9. Georgia Tech -Avery Barkley: Besides that voice, Scarlett is a doll. That’s why we hate what the doucher Avery put her through. The former live-in BF of Scarlett is in his own band (is everyone in Nashville attempting a career in music?) and been trying to make it. After finally getting some looks at clubs, he sleeps with an agent to get him and his boys ahead, causing the demise of Scarvery (Averlett?). We figure this is like the demise of the Thriller Dome. UNC was awful playing in Atlanta but GT has a brand new arena. Good riddance, right? Problem is, the bones of the new Thriller Dome are the same as the old, as is the roof, so it’s not like it really went anywhere. Avery is sure to stay around and meddle with Scarlett’s life. Poor girl.
10. Clemson - Liam McGuinnis: Liam is helping Rayna get her groove back, he’s kind of a drunk, and a wild card. Clemson seems to be getting its groove back under Brad Brownell after years of getting Purnell’d, but the Tigers are also a wild card. They’ll go out and get beaten by an absolutely TERRIBLE Purdue team, and then take Arizona down to the wire almost a week later.

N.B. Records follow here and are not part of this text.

Relaxed structures from a DFT study of the Σ13 (510)[001] symmetric tilt grain boundary in fcc Ag

They can include metastable forms and reference structures, such as a clean host or a free molecule. Learned potentials proposed many of the starting structures, and made any amorphous part.

One form of the boundary (Ag130), relaxed in r2SCAN:
130
Lattice="8.2101 0 0 0 10.4659 0 0 0 26.7558" pbc="T T T"
Ag 1.04 5.309 0.184
Ag 5.12 5.306 0.198
Ag 3.082 3.257 0.636
Ag 7.183 3.251 0.654
Ag 1.027 1.243 1.065
Ag 5.133 1.246 1.06
Ag 3.068 9.748 1.431
Ag 7.197 9.748 1.416
Ag 1.02 7.776 1.801
Ag 5.141 7.774 1.766
Ag 7.2 5.744 2.141
Ag 3.065 5.743 2.159
Ag 1.031 3.638 2.589
Ag 5.129 3.632 2.601
Ag 3.068 1.597 3.146
Ag 7.197 1.595 3.15
Ag 5.133 10.13 3.487
Ag 1.027 10.203 3.599
Ag 3.063 8.223 3.812
Ag 7.201 8.227 3.811
Ag 1.025 6.104 4.149
Ag 5.136 6.148 4.061
Ag 7.206 4.042 4.445
Ag 3.06 4.038 4.454
Ag 5.13 1.873 5.186
Ag 1.03 2.145 5.349
Ag 3.018 0.149 5.862
Ag 7.245 0.151 5.862
Ag 1.026 8.519 5.877
Ag 5.132 8.601 5.852
Ag 3.121 6.467 5.963
Ag 7.143 6.469 5.965
Ag 5.138 4.309 6.308
Ag 2.491 3.989 7.123
Ag 7.788 3.985 7.11
Ag 1.027 6.365 7.762
Ag 5.13 6.521 7.857
Ag 3.058 8.507 7.945
Ag 7.203 8.507 7.946
Ag 5.13 0.026 8.007
Ag 1.025 0.053 8.038
Ag 3.102 1.839 8.647
Ag 7.157 1.843 8.64
Ag 5.126 3.894 9.075
Ag 1.026 3.893 9.406
Ag 3.069 5.959 9.62
Ag 7.191 5.958 9.618
Ag 1.024 8.064 9.986
Ag 5.131 8.112 10.041
Ag 3.072 10.019 10.318
Ag 7.188 10.022 10.317
Ag 1.024 1.462 10.706
Ag 5.13 1.486 10.669
Ag 3.142 3.508 11.164
Ag 7.116 3.508 11.156
Ag 1.027 5.612 11.635
Ag 5.128 5.583 11.564
Ag 3.079 7.616 12.004
Ag 7.181 7.616 12.005
Ag 1.023 9.597 12.395
Ag 5.132 9.623 12.412
Ag 3.078 1.114 12.751
Ag 7.182 1.121 12.753
Ag 1.021 3.123 13.112
Ag 5.134 3.109 13.163
Ag 3.09 5.159 13.575
Ag 7.17 5.157 13.562
Ag 1.028 7.215 14.032
Ag 5.128 7.209 14.014
Ag 3.077 9.22 14.438
Ag 7.184 9.222 14.443
Ag 1.013 0.718 14.794
Ag 5.143 0.718 14.809
Ag 3.069 2.692 15.144
Ag 7.19 2.69 15.179
Ag 1.01 4.722 15.519
Ag 5.145 4.723 15.537
Ag 3.081 6.833 15.979
Ag 7.179 6.828 15.966
Ag 1.013 8.871 16.528
Ag 5.142 8.869 16.524
Ag 3.077 0.336 16.865
Ag 7.183 0.263 16.976
Ag 1.009 2.239 17.189
Ag 5.147 2.243 17.19
Ag 3.074 4.318 17.439
Ag 7.186 4.362 17.526
Ag 1.004 6.424 17.822
Ag 5.15 6.428 17.832
Ag 3.08 8.593 18.564
Ag 7.181 8.321 18.727
Ag 3.078 1.865 19.23
Ag 0.965 10.315 19.24
Ag 5.192 10.317 19.239
Ag 7.184 1.947 19.255
Ag 1.067 3.997 19.343
Ag 5.089 3.999 19.34
Ag 3.072 6.157 19.686
Ag 0.422 6.481 20.488
Ag 5.719 6.477 20.5
Ag 7.183 4.101 21.14
Ag 3.08 3.945 21.235
Ag 1.007 1.959 21.324
Ag 5.152 1.959 21.323
Ag 3.08 10.44 21.385
Ag 7.185 10.413 21.416
Ag 1.054 8.623 22.018
Ag 5.108 8.627 22.025
Ag 3.084 6.572 22.453
Ag 7.184 6.572 22.783
Ag 1.019 4.508 22.996
Ag 5.141 4.507 22.998
Ag 3.079 2.354 23.419
Ag 7.186 2.402 23.364
Ag 1.022 0.444 23.695
Ag 5.139 0.447 23.696
Ag 3.08 8.98 24.047
Ag 7.186 9.004 24.083
Ag 1.095 6.958 24.534
Ag 5.068 6.958 24.542
Ag 3.082 4.882 24.942
Ag 7.183 4.854 25.012
Ag 5.131 2.85 25.382
Ag 1.029 2.85 25.383
Ag 3.078 0.843 25.79
Ag 7.187 0.869 25.773
Ag 1.028 9.345 26.131
Ag 5.132 9.352 26.129
Ag 7.189 7.342 26.49
Ag 3.076 7.357 26.54

One form of the boundary (Ag68), relaxed in r2SCAN:
68
Lattice="4.1051 0 0 0 10.4659 0 0 0 27.9696" pbc="T T T"
Ag 1.026 5.003 0.278
Ag 3.079 2.992 0.718
Ag 1.026 0.995 1.1
Ag 3.079 9.471 1.442
Ag 1.026 7.474 1.824
Ag 3.079 5.463 2.264
Ag 1.026 3.415 2.699
Ag 3.079 1.354 3.128
Ag 1.026 9.82 3.52
Ag 3.079 7.902 3.875
Ag 1.026 5.923 4.249
Ag 3.079 3.837 4.626
Ag 1.026 1.697 5.081
Ag 3.079 10.169 5.652
Ag 1.026 8.364 6.088
Ag 3.079 6.384 6.227
Ag 1.026 4.18 6.502
Ag 3.079 2.092 6.929
Ag 1.026 0.326 8.264
Ag 3.079 4.529 8.264
Ag 1.026 6.57 8.264
Ag 3.079 8.71 8.264
Ag 3.079 2.092 9.598
Ag 1.026 4.18 10.025
Ag 3.079 6.384 10.3
Ag 1.026 8.364 10.439
Ag 3.079 10.169 10.875
Ag 1.026 1.697 11.446
Ag 3.079 3.837 11.901
Ag 1.026 5.923 12.278
Ag 3.079 7.902 12.652
Ag 1.026 9.82 13.007
Ag 3.079 1.354 13.399
Ag 1.026 3.415 13.828
Ag 3.079 5.463 14.263
Ag 1.026 7.474 14.703
Ag 3.079 9.471 15.085
Ag 1.026 0.995 15.427
Ag 3.079 2.992 15.809
Ag 1.026 5.003 16.249
Ag 3.079 7.051 16.684
Ag 1.026 9.112 17.113
Ag 3.079 0.646 17.505
Ag 1.026 2.564 17.86
Ag 3.079 4.543 18.234
Ag 1.026 6.628 18.611
Ag 3.079 8.769 19.066
Ag 1.026 0.297 19.637
Ag 3.079 2.102 20.073
Ag 1.026 4.082 20.212
Ag 3.079 6.286 20.487
Ag 1.026 8.374 20.914
Ag 1.026 1.756 22.248
Ag 3.079 3.895 22.248
Ag 1.026 5.937 22.248
Ag 3.079 10.139 22.248
Ag 1.026 8.374 23.583
Ag 3.079 6.286 24.009
Ag 1.026 4.082 24.285
Ag 3.079 2.102 24.424
Ag 1.026 0.297 24.86
Ag 3.079 8.769 25.431
Ag 1.026 6.628 25.886
Ag 3.079 4.543 26.263
Ag 1.026 2.564 26.637
Ag 3.079 0.646 26.992
Ag 1.026 9.112 27.384
Ag 3.079 7.051 27.813

One form of the boundary (Ag128), relaxed in r2SCAN:
128
Lattice="8.2101 0 0 0 10.4659 0 0 0 26.4658" pbc="T T T"
Ag 2.053 9.221 0.188
Ag 6.158 9.226 0.229
Ag 0.008 7.232 0.592
Ag 4.098 7.232 0.592
Ag 6.158 5.217 0.942
Ag 2.053 5.273 0.921
Ag 4.139 3.22 1.331
Ag 8.176 3.22 1.331
Ag 2.053 1.196 1.807
Ag 6.158 1.22 1.754
Ag 0.046 9.657 2.205
Ag 4.059 9.657 2.205
Ag 6.158 7.585 2.601
Ag 2.053 7.627 2.66
Ag 4.14 5.609 2.982
Ag 8.175 5.609 2.982
Ag 2.053 3.666 3.201
Ag 6.158 3.644 3.386
Ag 4.106 1.64 3.828
Ag 8.209 1.64 3.828
Ag 6.158 10.03 4.063
Ag 2.053 10.146 4.338
Ag 4.157 7.953 4.555
Ag 8.158 7.953 4.555
Ag 2.053 5.803 4.995
Ag 4.352 4.32 5.52
Ag 7.963 4.32 5.52
Ag 2.053 2.453 5.585
Ag 6.158 1.981 5.722
Ag 6.158 6.601 5.913
Ag 2.053 8.132 6.303
Ag 4.645 10.028 6.38
Ag 7.67 10.028 6.38
Ag 2.053 0.264 7.226
Ag 0.022 2.289 7.498
Ag 4.083 2.289 7.498
Ag 2.053 4.461 7.59
Ag 6.158 4.37 7.699
Ag 0.083 6.52 7.837
Ag 4.022 6.52 7.837
Ag 6.158 8.439 8.316
Ag 2.053 8.47 8.907
Ag 4.163 10.418 9.109
Ag 8.152 10.418 9.109
Ag 6.158 2.001 9.388
Ag 2.053 2.05 9.45
Ag 0.006 4.082 9.703
Ag 4.099 4.082 9.703
Ag 6.158 6.047 9.995
Ag 2.053 5.99 10.083
Ag 4.207 7.988 10.563
Ag 8.108 7.988 10.563
Ag 6.158 10.049 11.037
Ag 2.053 10.131 11.106
Ag 4.119 1.658 11.42
Ag 8.196 1.658 11.42
Ag 6.158 3.66 11.737
Ag 2.053 3.645 11.795
Ag 4.11 5.622 12.143
Ag 8.205 5.622 12.143
Ag 2.053 7.642 12.504
Ag 6.158 7.615 12.611
Ag 4.12 9.665 13.012
Ag 8.195 9.665 13.012
Ag 6.158 1.245 13.421
Ag 2.053 1.239 13.462
Ag 4.113 3.234 13.825
Ag 8.203 3.234 13.825
Ag 2.053 5.249 14.175
Ag 6.158 5.193 14.154
Ag 0.034 7.246 14.564
Ag 4.071 7.246 14.564
Ag 2.053 9.246 14.987
Ag 6.158 9.269 15.04
Ag 4.151 0.809 15.438
Ag 8.164 0.809 15.438
Ag 2.053 2.88 15.834
Ag 6.158 2.838 15.893
Ag 0.035 4.857 16.215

11. Boston College - Sean Butler: Nashville’s requisite Tim Tebow character. Sean’s the golden boy QB who was a stud in college but his first year in the NFL has been awful. BC is a good Catholic school that was decent inDonahue’s first year but has fallen to a godawful state. Sean gets set up with Juliette to help clean up her image and make him look like a real person, but, surprise, he won’t have sex with Juliettebecause he’s saving himself for marriage. In the winter finale Juliette decides she’s had enough and proposes to him. Basically, Sean is a little BITCH! BC lost to Harvard for like the 5th straight year and is also a little BITCH. Ergo, BC=Sean.
12. Wake Forest - Jolene Barnes: Juliette’s drug addict mom, probably sees those ugly yellow tie-dye shirts every time she closes her eyes. Juliette just can’t get her out of her life completely like Wake can’t get Bzdelik out.